Foundation for success
Roberts attributes Daryl Flood’s rapid safety improvements to a number of factors, none of which he says is more important than the support and buy-in of the company’s executives. “Safety cultures don’t happen overnight – trust has to be established,” he says. “No safety professional is going to be able to do that without commitment from the top down.”
Daryl Flood also hosts an annual Independent Contractor Conference every February. “We basically shut down the company for three days and bring over 100 qualified drivers to the learning conference,” says Roberts. Daryl Flood invites executives from Mayflower and other organizations to speak to drivers about new technology, changes in safety regulations and other topics relevant to the household goods transportation segment.
“The IC conference is about relationship-building,” adds Roberts. “As important as relationships are with our customers, it is twice as important to have those relationships with our drivers.”
The company also hosts an awards ceremony at its IC conference to honor its top-performing drivers with safety performance and driver of the year awards. All five-star-rated drivers are recognized with plaques, and the top three drivers are presented with additional monetary awards in front of their peers.
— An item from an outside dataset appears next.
tests."], "caution": "Some of these results are doubtful; see the notes after them.", "structure": {"cell": {"a": 20.806, "b": 5.025, "c": 10.994, "beta": 116.54}, "sites": [["Ca", "2a", 0, 0.0146, 0], ["C", "4c", 0.0744, 0.5194, 0.9181], ["C", "4c", 0.099, 0.39, 0.8201], ["C", "4c", 0.1791, 0.325, 0.8983], ["C", "4c", 0.2107, 0.2025, 0.8143], ["C", "4c", 0.2244, 0.9172, 0.6811], ["C", "4c", 0.2305, 0.7824, 0.2018], ["O", "2b", 0, 0.9662, 0.5], ["O", "4c", 0.0603, 0.7636, 0.9036], ["O", "4c", 0.0727, 0.3703, 0.008], ["O", "4c", 0.0903, 0.9436, 0.226], ["N", "4c", 0.0858, 0.5706, 0.7049], ["N", "4c", 0.1832, 0.9729, 0.7408], ["N", "4c", 0.2229, 0.5986, 0.2864], ["H", "4c", 0.0331, 0.0832, 0.4856], ["H", "4c", 0.0341, 0.6406, 0.6613], ["H", "4c", 0.0685, 0.2072, 0.7794], ["H", "4c", 0.0791, 0.7987, 0.2724], ["H", "4c", 0.0991, 0.0962, 0.2868], ["H", "4c", 0.0934, 0.4761, 0.6292], ["H", "4c", 0.1207, 0.7386, 0.7316], ["H", "4c", 0.1839, 0.1915, 0.9805], ["H", "4c", 0.1832, 0.5956, 0.316], ["H", "4c", 0.1934, 0.9454, 0.1607], ["H", "4c", 0.2083, 0.5067, 0.9456], ["H", "4c", 0.2173, 0.7507, 0.6142], ["Br", "4c", 0.0981, 0.4331, 0.4187]], "relaxed_in": "r²SCAN+rVV10", "starting_structure": "a measured one from the Crystallography Open Database"}, "values": {"lines_allowed_by_symmetry": 153, "strongest_line_cm-1": 3509, "strongest_line_percent_of_area": 7, "strongest_line_efficiency_1e-9_per_cm_per_sr": 47, "total_efficiency_1e-9_per_cm_per_sr": 680, "lines": [{"frequency_cm-1": 26, "symmetry": "B", "area_percent_of_strongest": null, "kinetic_energy_and_motion": "O 41%, C 23%, Br 16%"}, {"frequency_cm-1": 49, "symmetry": "B", "area_percent_of_strongest": null, "kinetic_energy_and_motion": "Br 68%, O 19%"}, {"frequency_cm-1": 50, "symmetry": "A", "area_percent_of_strongest": 11, "kinetic_energy_and_motion": "Br 34%, O 23%, C 19%"}, {"frequency_cm-1": 58, "symmetry": "B", "area_percent_of_strongest": 6, "kinetic_energy_and_motion": "O 47%, Br 30%"}, {"frequency_cm-1": 59, "symmetry": "A", "area_percent_of_strongest": 7, "kinetic_energy_and_motion": "Br 71%"}, {"frequency_cm-1": 62, "symmetry": "B", "area_percent_of_strongest": 14, "kinetic_energy_and_motion": "C 34%, N 28%, Br 22%"}, {"frequency_cm-1": 62, "symmetry": "A", "area_percent_of_strongest": 27, "kinetic_energy_and_motion": "Br 51%, N 19%, C 18%"}, {"frequency_cm-1": 66, "symmetry": "B", "area_percent_of_strongest": 30, "kinetic_energy_and_motion": "C 31%, N 30%, O 20%"}, {"frequency_cm-1": 69, "symmetry": "A", "area_percent_of_strongest": 30, "kinetic_energy_and_motion": "Br 29%, C 28%, N 19%"}, {"frequency_cm-1": 74, "symmetry": "A", "area_percent_of_strongest": 10, "kinetic_energy_and_motion": "C 34%, N 30%, O 17%; turns C₆H₉O₂N₃ groups"}, {"frequency_cm-1": 77, "symmetry": "B", "area_percent_of_strongest": 5, "kinetic_energy_and_motion": "C 45%, N 20%"}, {"frequency_cm-1": 93, "symmetry": "A", "area_percent_of_strongest": 24, "kinetic_energy_and_motion": "C 42%, N 23%, H 17%; bends C₆H₉O₂N₃ groups"}, {"frequency_cm-1": 97, "symmetry": "B", "area_percent_of_strongest": 13, "kinetic_energy_and_motion": "O 26%, C 25%, N 20%"}, {"frequency_cm-1": 101, "symmetry": "A", "area_percent_of_strongest": 6, "kinetic_energy_and_motion": "O 52%, Br 19%, C 18%"}, {"frequency_cm-1": 106, "symmetry": "B", "area_percent_of_strongest": 1, "kinetic_energy_and_motion": "O 46%, Br 19%, Ca 16%"}, {"frequency_cm-1": 113, "symmetry": "A", "area_percent_of_strongest": 3, "kinetic_energy_and_motion": "Br 28%, C 28%, O 21%"}, {"frequency_cm-1": 120, "symmetry": "B", "area_percent_of_strongest": 11, "kinetic_energy_and_motion": "O 43%, Br 21%"}, {"frequency_cm-1": 127, "symmetry": "A", "area_percent_of_strongest": 16, "kinetic_energy_and_motion": "O 33%, Ca 26%, C 21%"}, {"frequency_cm-1": 133, "symmetry": "A", "area_percent_of_strongest": 54, "kinetic_energy_and_motion": "O 43%, C 20%, N 20%"}, {"frequency_cm-1": 136, "symmetry": "B", "area_percent_of_strongest": 10, "kinetic_energy_and_motion": "O 41%, C 28%"}, {"frequency_cm-1": 140, "symmetry": "B", "area_percent_of_strongest": 10, "kinetic_energy_and_motion": "O 51%, C 18%; bends C₆H₉O₂N₃ groups"}, {"frequency_cm-1": 141, "symmetry": "A", "area_percent_of_strongest": 30, "kinetic_energy_and_motion": "N 30%, O 29%, C 27%"}, {"frequency_cm-1": 144, "symmetry": "B", "area_percent_of_strongest": 7, "kinetic_energy_and_motion": "O 52%, N 21%"}, {"frequency_cm-1": 169, "symmetry": "B", "area_percent_of_strongest": 7, "kinetic_energy_and_motion": "O 60%; shifts H₂O groups"}, {"frequency_cm-1": 169, "symmetry": "A", "area_percent_of_strongest": 27, "kinetic_energy_and_motion": "O 35%, C 33%, N 16%"}, {"frequency_cm-1": 173, "symmetry": "B", "area_percent_of_strongest": 7, "kinetic_energy_and_motion": "O 50%, C 17%"}, {"frequency_cm-1": 177, "symmetry": "A", "area_percent_of_strongest": 11, "kinetic_energy_and_motion": "O 71%; shifts H₂O groups"}, {"frequency_cm-1": 192, "symmetry": "B", "area_percent_of_strongest": 6, "kinetic_energy_and_motion": "O 58%"}, {"frequency_cm-1": 196, "symmetry": "A", "area_percent_of_strongest": 2, "kinetic_energy_and_motion": "O 62%; shifts H₂O groups"}, {"frequency_cm-1": 199, "symmetry": "B", "area_percent_of_strongest": 6, "kinetic_energy_and_motion": "O 56%, N 15%"}, {"frequency_cm-1": 203, "symmetry": "B", "area_percent_of_strongest": 2, "kinetic_energy_and_motion": "N 28%, O 25%, C 20%"}, {"frequency_cm-1": 204, "symmetry": "A", "area_percent_of_strongest": 6, "kinetic_energy_and_motion": "O 32%, N 29%, C 19%"}, {"frequency_cm-1": 232, "symmetry": "A", "area_percent_of_strongest": 2, "kinetic_energy_and_motion": "O 38%, Ca 21%, N 20%; bends C₆H₉O₂N₃ groups"}, {"frequency_cm-1": 281, "symmetry": "A", "area_percent_of_strongest": 5, "kinetic_energy_and_motion": "O 85%; shifts H₂O groups"}, {"frequency_cm-1": 285, "symmetry": "B", "area_percent_of_strongest": 3, "kinetic_energy_and_motion": "Ca 33%, O 27%, N 20%"}, {"frequency_cm-1": 285, "symmetry": "A", "area_percent_of_strongest": 5, "kinetic_energy_and_motion": "O 58%, Ca 21%"}, {"frequency_cm-1": 302, "symmetry": "A", "area_percent_of_strongest": 10, "kinetic_energy_and_motion": "C 44%, N 30%, H 24%; bends C₆H₉O₂N₃ groups"}, {"frequency_cm-1": 305, "symmetry": "B", "area_percent_of_strongest": 3,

Daryl Flood also has improved its onboarding process to establish its safety culture at the beginning of its relationship with new drivers. Roberts says online training courses serve their purpose in the onboarding process, “but safety culture in particular is as much about relationships as content,” he says.
Once drivers have toured Daryl Flood headquarters and met with various department representatives who lay out the company’s expectations for drivers to maintain their qualifications, they then meet with Roberts in his office, a practice he says is vital for the driver to understand the corporate commitment to safety.
“Most of the time in this industry, a driver has a negative connotation toward a safety professional,” says Roberts. “That initial meeting allows us the opportunity to set the tone that the safety department is a good place to go,” rather than a place focused solely on remedial training and scrutiny. “We talk about how the team performs and how they have to perform as an individual to foster teamwork.”
Through increased communication to Daryl Flood drivers such as monthly email newsletters and regular phone calls by safety department personnel, safety has become a positive experience. “Drivers come by and spend time in the safety office because they want to, not because they were called here,” Roberts says.
Another factor in Daryl Flood’s improvements has been the safety department’s desire to “celebrate the little wins,” as Roberts puts it. The company rewards drivers on a quarterly basis for 100 percent compliance with perfect log books and documentation, clean roadside inspections and no HOS violations or recordable accidents.
“I don’t do their logs for them, I don’t send in their paperwork on time, and I can’t make them be neat,” says Roberts. “We have to guide them through the orientation process, and at the end of the day, they have to perform. Then we celebrate that.”
Even retraining events for underperforming drivers are treated with positivity. If a driver has an issue with a log book, safety personnel will start the discussion talking about the driver’s particular strengths before addressing where he needs to do better. “Usually it is an eye-opening experience, taking that approach rather than beating the driver up over it,” says Roberts.